Silent parks. Designing for disabilities. Human-powered data. Garbage anthropology. World-class footpaths. Floating favelas. Paint as infrastructure. These are the keys to the cities of the future, according to the most recent TED conference, City 2.0.
Last year, for the first time, the TED Prize went to an idea — the future of the city — and a million dollars was divvied up among 10 grantees all over the world. Last week was the first-ever TED City 2.0 conference, featuring several of those grantees plus many other urban leaders discussing their ideas for the future of the city.
In many ways it was a typical TED event: There were 24 speakers broken into four clusters, each loosely organised around a theme. The speakers came from incredibly diverse backgrounds, and additionally, over 130 groups around the world livestreamed the conference as part of their own TEDxCity2.0 events, which made it feel like a truly global conversation. (You can watch the entire day of talks online or read the liveblog.)
But what struck me as I sat in the audience was how many of the ideas were so simple. These were big ideas, yes, but they centred around the most elemental concepts, each attempting not to dramatically transform the way we live, but to encourage more human interaction between us. Here are seven of the brightest urban futures I saw at TED City 2.0.
As more humans crowd our cities, the idea of quiet will be a commodity, posited musician and artist Jason Sweeney. His project, Stereopublic: Crowdsourcing the Quiet, helps citizens to find quiet, contemplative places in their cities. By downloading his app, you can map a quiet space, record audio, and request compositions from artists to illustrate these silent places. One can imagine volume-mandated public spaces offering respite from our busy lives.
Designing for disabilities
One of the most powerful presentations came from Chris Downey, an architect who lost his sight. From crosswalks to signage, our cities need to be designed for people of all abilities, not only for the people we traditionally think of as disabled, but also for children and the elderly — which is especially important as we live longer and urban populations age. I especially loved Downey’s closing sentiment: We all have disabilities, some of us just haven’t discovered them yet.
Code for America is well-known for recruiting designers and developers to solve urban problems with brilliant tech solutions. But in Honolulu the biggest challenge was the city’s own website — hundreds of pages featuring the typical bureaucratic wall of text. Developers created Honolulu Answers, one of the most fascinating projects discussed by Code for America’s Catherine Bracy, a separate portal which could easily and plainly answer the site’s most frequent requests. However, since the site had to generate real answers for basic city questions, someone had to write them — so Honolulu held a “write-a-thon” where local citizens could author and edit the questions. The data was actually populated by real people, who even got credit for the answers they wrote.
In her book Picking Up: On the Street and Behind the Trucks with the Sanitation Workers of New York City, Robin Nagle gives incredible insight into the hulking yet invisible systems that clear our curbs daily. As the anthropologist-in-residence for the city’s Department of Sanitation, she looks at not only what we discard, but where it actually goes. Nagle strives to give a face to those sanitation workers who have some of the most dangerous jobs in the city yet are not seen as civic heroes like firefighters or policemen. We spend so much time wringing our hands about consumerism but very little time examining the culture of waste it produces. Every city needs a garbage anthropologist to help us remember what happens when we throw it all away.

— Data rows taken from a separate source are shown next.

Computed values

zinc telluride | DFT-PBEsol | orientationally averaged effective hole mass (harmonic average): 0.184 m₀ | isotropic shear modulus μ (Hill approximation): 24.16 GPa | VRH-averaged elastic modulus E: 62.76 GPa | elastic constant C$_{11}$: 72.97 GPa | elastic constant C$_{12}$: 41.63 GPa; vs experiment: hole mass = 0.6 m_e (zinc blende, single value), shear modulus = 23.5 GPa, Young's modulus = 64 GPa (zincblende, isotropic polycrystal average), C11 = 72.2 GPa (cubic), C12 = 40.7 GPa (300 K)
lead magnesium tungstate (Fm$\bar{3}$m), on the lattice of Ba2MgWO6 | DFT-PBEsol (remark: doubtful) | orientationally averaged effective hole mass (harmonic average): 0.766 m₀
β-cristobalite-type germanium oxide (I$\bar{4}$2d) | DFT (LDA) (remark: doubtful) | orientationally averaged effective hole mass (harmonic average): 2.583 m₀
HgBe$_{2}$S$_{3}$ (P3m1) | WC | orientationally averaged effective hole mass (harmonic average): 0.522 m₀
cadmium telluride, +2.4% biaxial strain in the (001) plane, other dimensions held | DFT-PBEsol | orientationally averaged effective hole mass (harmonic average): 0.114 m₀ | ΔE vs. the undeformed cell: 9.670 meV/atom | average in-plane normal stress (+ tensile, − compressive): 1.897 GPa; vs experiment: unstrained CdTe (zincblende, F-43m): hole mass = 0.66 m_e (77 K)
BaMg$_{2}$Sb$_{2}$ (P$\bar{3}$m1) | DFT-PBEsol | orientationally averaged effective hole mass (harmonic average): 0.224 m₀
zinc-blende ZnS, +2% uniaxial strain along [110] | PBE+D4+U | orientationally averaged effective hole mass (harmonic average): 0.407 m₀ | ΔE vs. the undeformed cell: 2.019 meV/atom | uniaxial stress σ (positive in tension): 1.811 GPa; vs experiment: unstrained ZnS (zincblende, F-43m): hole mass = 0.59 m_e (300 K)
smithsonite (zinc carbonate) (R$\bar{3}$c) | DFT-PBE | orientationally averaged effective hole mass (harmonic average): 1.752 m₀
ScInN$_{2}$ (R$\bar{3}$m) | DFT (r2SCAN) | orientationally averaged effective hole mass (harmonic average): 0.423 m₀
HfSiC$_{2}$ (R3m) | DFT (LDA) (remark: doubtful) | orientationally averaged effective hole mass (harmonic average): 1.204 m₀
GaAl2N3 (I-4m2) | DFT-PBEsol | orientationally averaged effective hole mass (harmonic average): 0.570 m₀
cuprite dicopper oxide, -0.5% biaxial strain in the (001) plane | SCAN | orientationally averaged effective hole mass (harmonic average): 0.430 m₀ | ΔE vs. the undeformed cell: 0.043 meV/atom | average in-plane normal stress (+ tensile, − compressive): -0.090 GPa; vs experiment: unstrained Cu2O (Pn-3m): hole mass = 0.7 m_e
rutile SnO2 (P42/mnm) | AM05 | orientationally averaged effective hole mass (harmonic average): 1.405 m₀
LaNbS$_{4}$ (C2/c) | DFT-PBEsol (remark: doubtful) | orientationally averaged effective hole mass (harmonic average): 0.393 m₀
KLaS2 (R-3m), at 4.5 GPa | TPSS | orientationally averaged effective hole mass (harmonic average): 0.724 m₀
In2S3 (R-3c) | DFT-PBEsol | orientationally averaged effective hole mass (harmonic average): 0.678 m₀ | isotropic shear modulus μ (Hill approximation): 24.84 GPa | VRH-averaged elastic modulus E: 67.52 GPa | elastic constant C$_{11}$: 126.1 GPa | elastic constant C$_{12}$: 73.33 GPa
aluminum nitride, -2% biaxial strain in the (0001) plane | DFT (LDA) | orientationally averaged effective hole mass (harmonic average): 0.873 m₀
GaAlP2 (P-4m2), +2% biaxial strain in the (001) plane | DFT (r2SCAN) | orientationally averaged effective hole mass (harmonic average): 0.312 m₀ | ΔE vs. the undeformed cell: 6.902 meV/atom | average in-plane normal stress (+ tensile, − compressive): 2.729 GPa
β-cristobalite silicon dioxide (I$\bar{4}$2d), at 8 GPa | DFT (r2SCAN) (remark: doubtful) | orientationally averaged effective hole mass (harmonic average): 4.875 m₀
cubic antiperovskite K$_{3}$BrO | GLLB-SC | orientationally averaged effective hole mass (harmonic average): 1.644 m₀
zinc-blende aluminium phosphide | DFT (LDA) | orientationally averaged effective hole mass (harmonic average): 0.346 m₀
LiBaAs (P-6m2), at 1 GPa | WC | orientationally averaged effective hole mass (harmonic average): 0.125 m₀
c-boron nitride, +1% biaxial strain in the (111) plane, other dimensions held | DFT-PBEsol | orientationally averaged effective hole mass (harmonic average): 0.521 m₀ | ΔE vs. the undeformed cell: 3.791 meV/atom | average in-plane normal stress (+ tensile, − compressive): 10.26 GPa
KNaTe (P4/nmm) | r2SCAN+D3(BJ) | orientationally averaged effective hole mass (harmonic average): 0.794 m₀ | isotropic shear modulus μ (Hill approximation): 10.66 GPa | VRH-averaged elastic modulus E: 27.08 GPa | elastic constant C$_{11}$: 36.83 GPa | elastic constant C$_{12}$: 6.82 GPa
B$_{3}$Sb$_{2}$As (Imm2) | DFT (r2SCAN) | orientationally averaged effective hole mass (harmonic average): 0.204 m₀
rubidium indium diselenide (R$\bar{3}$m) | WC | orientationally averaged effective hole mass (harmonic average): 0.529 m₀
monoclinic ZrO2 (P21/c) | DFT (LDA) (remark: doubtful) | orientationally averaged effective hole mass (harmonic average): 2.325 m₀
zinc-blende ZnSe (F-43m), at 0.5 GPa | DFT-PBE | orientationally averaged effective hole mass (harmonic average): 0.220 m₀; vs experiment: ZnSe (zincblende, F-43m) at ambient pressure: hole mass = 0.6 m_e (300 K)
PbF2 (Fm-3m) | RPBE (remark: doubtful) | orientationally averaged effective hole mass (harmonic average): 2.646 m₀
MgZnTe$_{2}$ (P$\bar{4}$m2) | WC | orientationally averaged effective hole mass (harmonic average): 0.278 m₀
mercury gallium selenide (I$\bar{4}$), on the lattice of HgGa2S4 | DFT-PBEsol | orientationally averaged effective hole mass (harmonic average): 0.181 m₀
antifluorite rubidium selenide (Fm$\bar{3}$m), -2.25% biaxial strain in the (001) plane | DFT-PBEsol (remark: doubtful) | orientationally averaged effective hole mass (harmonic average): 2.155 m₀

Many of the event’s speakers focused on transportation, but the most powerful points came from walkability expert Jeff Speck and former Bogotá mayor Enrique Peñalosa. Both spoke of a radical idea — to make pedestrians the true first-class citizens in our cities for both financial and social reasons. Peñalosa showed an exceptionally powerful image of a new bike and pedestrian path in Bogotá alongside a road for cars: The cyclists and walkers were given a pristine ribbon of pavement, while the cars were forced to rumble along on a dirt road. What an easy way to encourage people to walk.
We see photos of slums in distant cities and think of them as urban exceptions. In reality, these slums are the norm — statistically, these sprawling, high-density conurbations are where most of the world’s population lives. But the limited resources of these communities are also what inspire some of the most striking examples of design innovation and material reuse, like the Makoko Floating School in the lagoon of Lagos, Nigeria. Photographer Iwan Baan normally flies around the world photographing shiny new buildings, but his images of the floating school suggest that this structure and other marginalised social spaces are not only photogenic, they are worthy of our global attention. Hopefully designers, architects and planners are looking at these new solutions for living.
Paint as infrastructure
New York City transportation commissioner Janette Sadik-Khan spoke about the dramatic transformations happening on the city’s streets, parks and plazas. These changes have not only aesthetically improved the city but brought booming business and increased revenues to local merchants. In most cases, the changes take place on the streets themselves, with little more than a few cans of paint to delineate where the cars and bikes and buses should go. Cities spend so much time and money carving out public spaces — it turns out all most cities really need is a little green paint.